Evaluation runs are MLflow runs that organize and store the results of evaluating your GenAI app. An evaluation run includes the following:

  • Traces: One trace for each input in your evaluation dataset.
  • Feedback: Quality assessments from scorers attached to each trace.
  • Metrics: Aggregate statistics across all evaluated examples.
  • Metadata: Information about the evaluation configuration.

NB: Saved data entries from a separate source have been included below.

Measurements on NaCaAlF6(H2O) (pachnolite) yield a density of 2.983 g/cm³.

By experiment, one obtains for KFeS2 (pore-free reference density) a density of 2.663 g/cm³.

By experiment, one obtains for SrCO3 (Pnma, strontianite, aragonite type, X-ray density) a density of 3.81 g/cm³.

By experiment, one obtains for Ce (298 K) a density of 6.747 g/cm³.

By experiment, one obtains for CuS (298 K) a density of 4.64 g/cm³.

By experiment, one obtains for Ir (printed as specific gravity) a density of 22.4 g/cm³.

Measurements on SiO2 (amorphous, film, grown by wet oxidation) yield a density of 2.18 g/cm³.

Measurements on Ag8SiTe6 (directly measured density, 298 K) yield a density of 7.23 g/cm³.

Measurements on Ba3Mn2Fe24O41 (Z-type hexaferrite) yield a density of 5.29 g/cm³.

By experiment, one obtains for Ca5(PO4)3F (P63/m, fluorapatite, Czochralski-grown, about 5% CaF2 deficient) a density of 3.189 g/cm³.

By experiment, one obtains for KBr0.75(CN)0.25 (orientationally disordered crystal) a density of 2.5 g/cm³.

By experiment, one obtains for MnFe2(PO4)2(OH)2(H2O)8 (laueite) a density of 2.49 g/cm³.

Measurements on BeO (ceramic, porosity 0 to 5%) yield a density of 3.03 g/cm³.

Measurements on Se (hexagonal, P3121 or P3221, 299 K) yield a density of 4.8088 g/cm³.

Measurements on CaS (oldhamite, 298 K) yield a density of 2.58 g/cm³.

By experiment, one obtains for NH2OH(HCl) (solid) a density of 1.7 g/cm³.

How to create evaluation runs

An evaluation run is automatically created when you call mlflow.genai.evaluate(). For more information about mlflow.genai.evaluate(), see the MLflow source code and documentation.

Python
import mlflow

# This creates an evaluation run
results = mlflow.genai.evaluate(
data=test_dataset,
predict_fn=my_app,
scorers=[correctness_scorer, safety_scorer],
experiment_name="my_app_evaluations"
)

# Access the run ID
print(f"Evaluation run ID: {results.run_id}")

Evaluation run structure

Evaluation Run
├── Run Info
│ ├── run_id: unique identifier
│ ├── experiment_id: which experiment it belongs to
│ ├── start_time: when evaluation began
│ └── status: success/failed
├── Traces (one per dataset row)
│ ├── Trace 1
│ │ ├── inputs: {"question": "What is MLflow?"}
│ │ ├── outputs: {"response": "MLflow is..."}
│ │ └── feedbacks: [correctness: 0.8, relevance: 1.0]
│ ├── Trace 2
│ └── ...
├── Aggregate Metrics
│ ├── correctness_mean: 0.85
│ ├── relevance_mean: 0.92
│ └── safety_pass_rate: 1.0
└── Parameters
├── model_version: "v2.1"
├── dataset_name: "qa_test_v1"
└── scorers: ["correctness", "relevance", "safety"]